Number out of range error when gathering content from PDF content stream

  • February 9, 2022
  • 2 replies
  • 536 views

Good day,

 

For quite some time I have been making PDF Content Parser, which could handle faulty PDF files (with integers or real numbers within content stream that overflow, when used with PDFEdit). I was able to parse some PDFs for which Adobe Acrobat's PDPageAcquirePDEContent() spit an error. Turns out PDPageStmGetToken was not handling large values in pageStmToken.iVal, so I used xpdf tokenizer to resolve this issue. This resolved the issue only partially - tokenizer now worked properly, but large values were being passed further as operands to operators. Setting value to SHRT_MAX, when a larger number is encountered seems not the correct way to do it, because it alters relative positioning and scale of objects.

 

Furthermore I needed alternative PDEFormGetContent() method (because in some cases using it gave Number out of range error as well), so I came up with one using the same logic. Now I am experiencing issues with this method. I do not know how to handle large numbers within form content stream. Should I use alternative coordinate space to transform coordinates of objects and CTM? If so, how should I approach it?

 

Turns out, not only the large numbers in content stream are the problem. Some times when form content contains other resources, such as Shading elements, they can not be handled. The error occurs when PDEShadingCreateFromCosObj() is called. In such cases Coords array in Shading dictionary contains values that are far beyond SHRT_MAX (e.g. 10332000). Could this be a problem? I tried transforming Coords values in DURING HANDLER blocks, but I doubt this is the correct approach.

 

Thank you for your time and I would appreciate all the help

This topic has been closed for replies.

2 replies

try67
Community Expert
Community Expert
February 15, 2022

[Question moved to the Acrobat SDK forum]

Legend
February 9, 2022

Not a direct answer but: before Acrobat 7, Acrobat did all coordinate arithmetic as fixed point numbers (-37268 to +32767).
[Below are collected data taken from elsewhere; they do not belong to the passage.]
Relaxed structures: Ti8CN3

Biaxial strain was applied to Ti8CN3 in the (001) plane. Positive strain is tensile. Indices refer to the conventional cell of the ordered crystal (C222). On the tetragonal axes of the simpler crystal in which C and N aren't told apart, (001) is of the type {110}. The atoms and the rest of the lattice relaxed, so that the only stress is the imposed one.

Ti8CN3 (C222), +1% biaxial strain in the (001) plane, relaxed in PBEsol (VASP):
{"group": "C222", "cell": {"a": 5.901, "b": 8.884, "c": 5.799}, "sites": [["C", "2a", 0, 0, 0], ["N", "2c", 0, 0.5, 0.5], ["N", "4k", 0.25, 0.25, 0.7496], ["Ti", "4g", 0, 0.2328, 0], ["Ti", "4h", 0, 0.2693, 0.5], ["Ti", "8l", 0.2496, 0.4806, 0.7488]]}

Ti8CN3 (C222), +2% biaxial strain in the (001) plane, relaxed in PBEsol (VASP):
{"group": "C222", "cell": {"a": 5.959, "b": 8.972, "c": 5.756}, "sites": [["C", "2a", 0, 0, 0], ["N", "2c", 0, 0.5, 0.5], ["N", "4k", 0.25, 0.25, 0.7496], ["Ti", "4g", 0, 0.2316, 0], ["Ti", "4h", 0, 0.2704, 0.5], ["Ti", "8l", 0.2494, 0.4794, 0.7489]]}

Ti8CN3 (C222), +3% biaxial strain in the (001) plane, relaxed in PBEsol (VASP):
{"group": "C222", "cell": {"a": 6.018, "b": 9.06, "c": 5.715}, "sites": [["C", "2a", 0, 0, 0], ["N", "2c", 0, 0.5, 0.5], ["N", "4k", 0.25, 0.25, 0.7496], ["Ti", "4g", 0, 0.2304, 0], ["Ti", "4h", 0, 0.2715, 0.5], ["Ti", "8l", 0.2492, 0.4783, 0.749]]}

Ti8CN3 (C222), +3% biaxial strain in the (001) plane, other dimensions held, relaxed in PBEsol (VASP):
{"group": "C222", "cell": {"a": 6.018, "b": 9.06, "c": 5.845}, "sites": [["C", "2a", 0, 0, 0], ["N", "2c", 0, 0.5, 0.5], ["N", "4k", 0.25, 0.25, 0.7495], ["Ti", "4g", 0, 0.2304, 0], ["Ti", "4h", 0, 0.2719, 0.5], ["Ti", "8l", 0.2495, 0.478, 0.749]]}
Relaxed structures: CdZnW2O8

Shear strain was applied to CdZnW2O8 between [001] and [010]. The strain is the decrease of the right angle between them, in hundredths of a radian. Indices refer to the conventional cell of the ordered crystal (P2). Only the atoms relaxed in the strained cells.

CdZnW2O8 (P2), relaxed in PBE (SIESTA):
{"group": "P2", "cell": {"a": 4.921, "b": 5.947, "c": 5.049, "beta": 91.07}, "sites": [["Cd", "1d", 0.5, 0.6835, 0.5], ["O", "2e", 0.1978, 0.9083, 0.693], ["O", "2e", 0.2171, 0.1063, 0.1942], ["O", "2e", 0.2477, 0.6267, 0.129], ["O", "2e", 0.2493, 0.3658, 0.6578], ["W", "1a", 0, 0.8237, 0], ["W", "1b", 0, 0.1817, 0.5], ["Zn", "1c", 0.5, 0.2968, 0]]}

CdZnW2O8 (P2), +1.5% shear strain between [001] and [010], relaxed in PBEsol (VASP):
12
Lattice="-0.0858 -0.0006 -4.8371 0.0438 5.8429 0 5.0041 0.0375 -0.0001" pbc="T T T"
W -0.045 4.823 -4.822
O 1.528 5.304 -3.874
O 3.985 0.656 -3.784
O 1.652 2.149 -3.618
O 4.333 3.681 -3.618
Zn 4.974 1.846 -2.431
Cd 2.487 3.983 -2.412
O 3.291 2.161 -1.219
O 0.656 3.654 -1.205
O 0.938 0.637 -1.061
O 3.475 5.315 -0.964
W 2.501 1.07 -0.014

CdZnW2O8 (P2), +1.5% shear strain between [001] and [010], relaxed in PBE (SIESTA):
12
Lattice="-0.0891 -0.0007 -4.9221 0.0442 5.9464 0 5.0494 0.0382 0.0025" pbc="T T T"
W -0.052 4.896 -4.899
O 4.003 0.655 -3.857
O 1.516 5.414 -3.945
O 1.677 2.186 -3.695
O 4.365 3.75 -3.691
Zn -0.029 1.763 -2.486
Cd 2.508 4.084 -2.451
O 3.315 2.203 -1.226
O 0.664 3.74 -1.21
O 0.965 0.648 -1.073
O 3.52 5.425 -0.967
W 2.524 1.101 -0.02

CdZnW2O8 (P2), +3% shear strain between [001] and [010], relaxed in PBEsol (VASP):
12
Lattice="-0.0858 -0.0013 -4.8371 0.0876 5.8429 0 5.0041 0.0751 -0.0001" pbc="T T T"
W -0.005 4.821 -4.807
O 1.569 5.316 -3.875
O 3.987 0.684 -3.787
O 1.664 2.162 -3.619
O 4.366 3.712 -3.61
Zn 4.986 1.88 -2.445
Cd 2.515 4.004 -2.405
O 3.304 2.186 -1.22
O 0.692 3.659 -1.197
O 0.941 0.647 -1.066
O 3.518 5.339 -0.963
W 2.5 1.09 -0.029

CdZnW2O8 (P2), +3% shear strain between [001] and [010], relaxed in PBE (SIESTA):
12
Lattice="-0.0891 -0.0013 -4.9221 0.0884 5.9464 0 5.0494 0.0764 0.0025" pbc="T T T"
W -0.015 4.894 -4.875
O 4.006 0.68 -3.862
O 1.554 5.428 -3.942
O 1.693 2.198 -3.698
O 4.399 3.776 -3.68
Zn -0.014 1.76 -2.51
Cd 2.535 4.104 -2.441
O 3.332 2.228 -1.228
O 0.7 3.752 -1.199
O 0.97 0.664 -1.081
O 3.559 5.448 -0.963
W 2.523 1.121 -0.041

CdZnW2O8 (P2), +4.5% shear strain between [001] and [010], relaxed in PBEsol (VASP):
12
Lattice="-0.0858 -0.0019 -4.8371 0.1315 5.8429 0 5.0041 0.1126 -0.0001" pbc="T T T"
W 0.035 4.818 -4.791
O 1.61 5.33 -3.876
O 3.989 0.712 -3.791
O 1.676 2.174 -3.619
O 4.399 3.743 -3.603
Zn 4.998 1.913 -2.459
Cd 2.543 4.025 -2.398
O 3.317 2.21 -1.221
O 0.729 3.665 -1.19
O 0.944 0.658 -1.071
O 3.561 5.364 -0.963
W 2.499 1.11 -0.043

CdZnW2O8 (P2), +4.5% shear strain between [001] and [010], relaxed in PBE (SIESTA):
12
Lattice="-0.0891 -0.002 -4.9221 0.1326 5.9464 0.0001 5.0494 0.1146 0.0025" pbc="T T T"
W 0.023 4.889 -4.854
O 4.009 0.705 -3.865
O 1.592 5.441 -3.941
O 1.709 2.21 -3.7
O 4.432 3.802 -3.669
Zn 0 1.756 -2.532
Cd 2.563 4.127 -2.433
O 3.347 2.254 -1.23
O 0.737 3.762 -1.19
O 0.974 0.679 -1.088
O 3.6 5.471 -0.959
W 2.523 1.143 -0.059

Relaxed structures: AuBr

Biaxial strain was applied to AuBr in the (001) plane. Positive strain is tensile. The atoms and the rest of the lattice relaxed, so that the only stress is the imposed one.

AuBr (I41/amd), relaxed in PBE+D3(BJ) (GPAW) (doubtful):
{"group": "I4_1/amd", "origin": 2, "cell": {"a": 7.021, "c": 9.139}, "sites": [["Au", "8d", 0, 0, 0.5], ["Br", "8e", 0, 0.25, 0.0625]]}

AuBr (I41/amd), -1.5% biaxial strain in the (001) plane, relaxed in PBE+D3(BJ) (GPAW) (doubtful):
{"group": "I4_1/amd", "origin": 2, "cell": {"a": 6.915, "c": 9.248}, "sites": [["Au", "8d", 0, 0, 0.5], ["Br", "8e", 0, 0.25, 0.0616]]}

AuBr (I41/amd), +1.5% biaxial strain in the (001) plane, relaxed in PBE+D3(BJ) (GPAW) (doubtful):
{"group": "I4_1/amd", "origin": 2, "cell": {"a": 7.126, "c": 9.041}, "sites": [["Au", "8d", 0, 0, 0.5], ["Br", "8e", 0, 0.25, 0.0636]]}

AuBr (I41/amd), +3% biaxial strain in the (001) plane, relaxed in PBE+D3(BJ) (GPAW) (doubtful):
{"group": "I4_1/amd", "origin": 2, "cell": {"a": 7.231, "c": 8.949}, "sites": [["Au", "8d", 0, 0, 0.5], ["Br", "8e", 0, 0.25, 0.065]]}

AuBr (I41/amd), +3% biaxial strain in the (001) plane, other dimensions held, relaxed in PBE+D3(BJ) (GPAW) (doubtful):
{"group": "I4_1/amd", "origin": 2, "cell": {"a": 7.231, "c": 9.139}, "sites": [["Au", "8d", 0, 0, 0.5], ["Br", "8e", 0, 0.25, 0.0682]]}

Relaxed structures: WCoNi2

In WCoNi2, every Co atom was replaced by Ru, Rh or Ir. Each began in the structure of WCoNi2, and the atoms and the lattice relaxed within its symmetry.

WRuNi2 (I4/mmm), relaxed in PBEsol:
{"group": "I4/mmm", "cell": {"a": 3.631, "c": 7.503}, "sites": [["Ni", "4d", 0, 0.5, 0.25], ["Ru", "2b", 0, 0, 0.5], ["W", "2a", 0, 0, 0]]}

WRhNi2 (I4/mmm), relaxed in PBEsol:
{"group": "I4/mmm", "cell": {"a": 3.65, "c": 7.435}, "sites": [["Ni", "4d", 0, 0.5, 0.25], ["Rh", "2b", 0, 0, 0.5], ["W", "2a", 0, 0, 0]]}

WIrNi2 (I4/mmm), relaxed in PBEsol:
{"group": "I4/mmm", "cell": {"a": 3.676, "c": 7.445}, "sites": [["Ir", "2b", 0, 0, 0.5], ["Ni", "4d", 0, 0.5, 0.25], ["W", "2a", 0, 0, 0]]}

WIrNi2 (I4/mmm), held on the lattice of WCoNi2, spin-polarized, relaxed in r2SCAN:
{"group": "I4/mmm", "cell": {"a": 3.504, "c": 7.478}, "sites": [["Ir", "2b", 0, 0, 0.5], ["Ni", "4d", 0, 0.5, 0.25], ["W", "2a", 0, 0, 0]]}

WIrNi2 (I4/mmm), held on the lattice of WCoNi2, spin-polarized, relaxed in PBEsol:
{"group": "I4/mmm", "cell": {"a": 3.499, "c": 7.445}, "sites": [["Ir", "2b", 0, 0, 0.5], ["Ni", "4d", 0, 0.5, 0.25], ["W", "2a", 0, 0, 0]]}
Relaxed crystal structures

PtBi (P63/mmc), relaxed in PBE:
{"group": "P6_3/mmc", "cell": {"a": 4.429, "c": 5.571}, "sites": [["Pt", "2a", 0, 0, 0], ["Bi", "2c", "1/3", "2/3", 0.25]]}

BaRh (P63/mmc), relaxed in PBE:
{"group": "P6_3/mmc", "cell": {"a": 5.326, "c": 4.963}, "sites": [["Rh", "2a", 0, 0, 0], ["Ba", "2c", "1/3", "2/3", 0.25]]}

Later versions do all matrix and coordinate work in floating point. However, the actual device coordinates cannot exceed 200 inches / 5040 mm.

 

In other words a content stream with

100000 100000 m

and no cm will fail but 

0.01 0 0 0.01 0 0 cm

100000 100000 m

is OK. In Acrobat of course, other apps may vary.

MikelKlink
Participating Frequently
February 10, 2022
quote

In other words a content stream with

100000 100000 m

and no cm will fail

 

Well, not by itself, see the attached file CoordinateAt100000SmallBox.pdf. Its page has this content stream

1 0 0 RG
10 w
100000 100000 m
-100000 -100000 l
S

and works just fine in the current Adobe Reader.

(Apparently the important part is that the MediaBox coordinates are small, [-250 -250 250 250] in this case.)